Challenges in Adopting Precision Agriculture:

  • Although the precision agriculture has tremendous potential and range of benefits, it has a set of practical challenges as well, especially for the Indian agricultural-system, which include the following:
  • The information technology infrastructure systems and service facilities oriented to agricultural sector (which are locally accessible, cost-effective and user-friendly) are inadequate, unlike their availability and easy-accessibility to the industrial and service sectors.
  • The agriculture in India primarily consists of small and marginal land holdings (i.e., over 80 percent agricultural farms are with an average 1 hectare or 2.5 acres).

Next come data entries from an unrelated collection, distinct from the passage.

Relaxed surfaces of YMg4Al7C8 (P3m1)

Miller indices refer to the conventional cell with roughly a = 6.8 Å, c = 5.9 Å. A slab's termination, or an adsorbate's site, needn't be the most stable one. Unless it was free, the lattice is the bulk crystal's, which may come from another functional.

A (0001) slab (14 Al, 16 C, 8 Mg and 2 Y atoms), relaxed in r2SCAN with the first 16 atoms held:
40
Lattice="6.8609 0 0 -3.4305 5.9417 0 0 0 25.4441" pbc="T T F"
C 0 3.961 11.255
C 1.72 0.993 11.393
C 5.141 0.993 11.393
C 3.43 3.956 11.393
Al 3.43 1.981 11.836
Al 0 2.042 11.89
Al -1.662 4.921 11.89
Al 1.662 4.921 11.89
Al 1.733 1.001 13.554
Al 5.127 1.001 13.554
Al 3.43 3.94 13.554
Mg 0 3.961 13.672
C 0 1.894 14.045
C 3.43 1.981 14.043
C -1.79 4.995 14.045
C 1.79 4.995 14.045
Mg 0 3.961 7.403
Al 1.713 0.989 7.682
Al 5.147 0.989 7.682
Al 3.43 3.963 7.682
C 3.43 1.981 7.967
C 0 1.92 8.194
C -1.768 4.982 8.194
C 1.768 4.982 8.194
Mg -1.571 3.054 9.632
Mg 1.571 3.054 9.632
Mg 0 5.776 9.632
Y 0 0 9.766
Y 0 0 15.602
Mg 3.43 0.042 15.631
Mg 1.752 2.95 15.631
Mg 5.109 2.95 15.631
C 1.721 0.994 17.336
C 5.139 0.994 17.336
C 3.43 3.954 17.336
C 0 3.961 17.379
Al 0 2.012 17.749
Al 3.43 1.981 17.734
Al -1.688 4.936 17.749
Al 1.688 4.936 17.749

A (11-20) slab (21 Al, 24 C, 12 Mg and 3 Y atoms), relaxed in r2SCAN:
60
Lattice="5.9039 0 0 0 11.8834 0 0 0 25.6982" pbc="T T F"
Al 3.631 4.921 7.757
C 4.138 6.779 7.762
Al 2.21 6.877 7.782
C 1.657 4.903 7.856
Mg 0.307 3.159 7.994
Mg 3.607 1.779 9.136
Y 5.871 5.989 9.236
Al 3.952 8.043 9.239
C 4.326 3.864 9.317
C 1.694 7.971 9.394
C 1.415 1.993 9.485
C 4.243 10.001 9.53
Al 2.167 3.914 9.574
Al 2.256 9.832 9.551
Mg 5.86 11.802 9.668
Mg 5.71 2.838 10.972
C 4.392 6.929 10.996
Mg 5.895 8.897 11.033
C 4.248 0.99 11.145
Al 2.098 1.066 11.095
Al 2.232 7.012 11.114
C 1.574 10.92 11.12
C 1.758 5.021 11.182
Al 3.874 5 11.211
Al 3.756 10.944 11.173
Y 5.885 0.004 12.849
C 1.654 1.978 12.849
Al 3.773 2.028 12.849
C 4.351 3.945 12.849
Al 2.042 3.965 12.849
Mg 0.197 6.037 12.849
C 1.582 7.908 12.849
Mg 3.992 7.921 12.849
Al 2.118 9.796 12.849
C 4.236 10.031 12.849
C 1.758 5.021 14.517
Al 3.874 5 14.487
Al 3.756 10.944 14.525
C 4.248 0.99 14.554
Al 2.098 1.066 14.603
Al 2.232 7.012 14.584
C 1.574 10.92 14.578
Mg 5.71 2.838 14.726
C 4.392 6.929 14.702
Mg 5.895 8.897 14.666
Mg 5.86 11.802 16.031
Al 2.167 3.914 16.124
Al 2.256 9.832 16.147
C 1.415 1.993 16.213
C 4.243 10.001 16.168
C 1.694 7.971 16.304
C 4.326 3.864 16.381
Y 5.871 5.989 16.463
Al 3.952 8.043 16.459
Mg 3.607 1.779 16.563
Mg 0.307 3.159 17.704
C 1.657 4.903 17.842
Al 3.631 4.921 17.941
C 4.138 6.779 17.937
Al 2.21 6.877 17.916

A (0001) slab (14 Al, 16 C, 8 Mg and 2 Y atoms), relaxed in r2SCAN with the first 20 atoms held:
40
Lattice="6.8609 0 0 -3.4305 5.9417 0 0 0 27.0899" pbc="T T F"
Al 1.733 1.001 11.447
Al 5.127 1.001 11.447
Al 3.43 3.94 11.447
Mg 0 3.961 11.565
C 0 1.894 11.938
C 3.43 1.981 11.936
C -1.79 4.995 11.938
C 1.79 4.995 11.938
Y 0 0 13.536
Mg -1.701 2.979 13.554
Mg 1.701 2.979 13.554
Mg 0 5.926 13.554
C 0 3.961 15.052
C 1.72 0.993 15.191
C 5.141 0.993 15.191
C 3.43 3.956 15.191
Al 3.43 1.981 15.633
Al 0 2.042 15.688
Al -1.662 4.921 15.688
Al 1.662 4.921 15.688
Mg 3.43 0.126 7.932
Mg 1.825 2.908 7.932
Mg 5.036 2.908 7.932
C 0 3.961 8.968
C 1.772 1.023 9.3
C 5.089 1.023 9.3
C 3.43 3.895 9.3
Al 0 1.91 9.708
Al -1.776 4.987 9.708
Al 1.776 4.987 9.708
Al 3.43 1.981 9.865
Al 1.801 1.04 17.402
Al 5.06 1.04 17.402
Al 3.43 3.862 17.402
C 3.43 1.981 17.656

Most of these small/marginal farmers are not fully-aware of the benefits of PA and they may comparatively take more time to adopt the PA-technologies, given the reality of lower literacy rates among them. Most of the Indian farmers are not familiar in using of technology-based agricultural systems and app-based decision-making-systems in farm management practices.
  • Socio-economic factors in villages, where Indian farmers are generally acquainted with their traditional systems of agricultural-practices, who are generally reluctant to try something new like PA/tech-driven-agriculture.
  • The banking and financial institutional systems have preferential bias in financing/funding the industrial/service sector, when compared to lending to the agricultural sector, owing to its uncertainty (as agricultural system’s dependence on rain/natural water resources, natural calamities like drought/floods, etc.).
  • There is a need of a paradigm-shift in the mind-set of all the stakeholders (including government, farmers, private players), who supply the agri-inputs, agricultural marketing systems, agri-product traders, banks and financial institutions, consumers, etc.

Way forward:

  • The precision agriculture is not only the need of the hour but also has the tremendous potential in increasing agricultural farm-incomes, facilitating empowerment of farming community and creating large scale impact in rural India.
  • The initiatives taken by Government of India are playing significant roles in fostering agriculture development and strengthening the rural India. The policy support, adequate-timely financing and active involvement of major stakeholders in PA/IoT-based solutions will certainly enhance the desired benefits that can percolate down to the every-farmer/last-citizen in the rural India.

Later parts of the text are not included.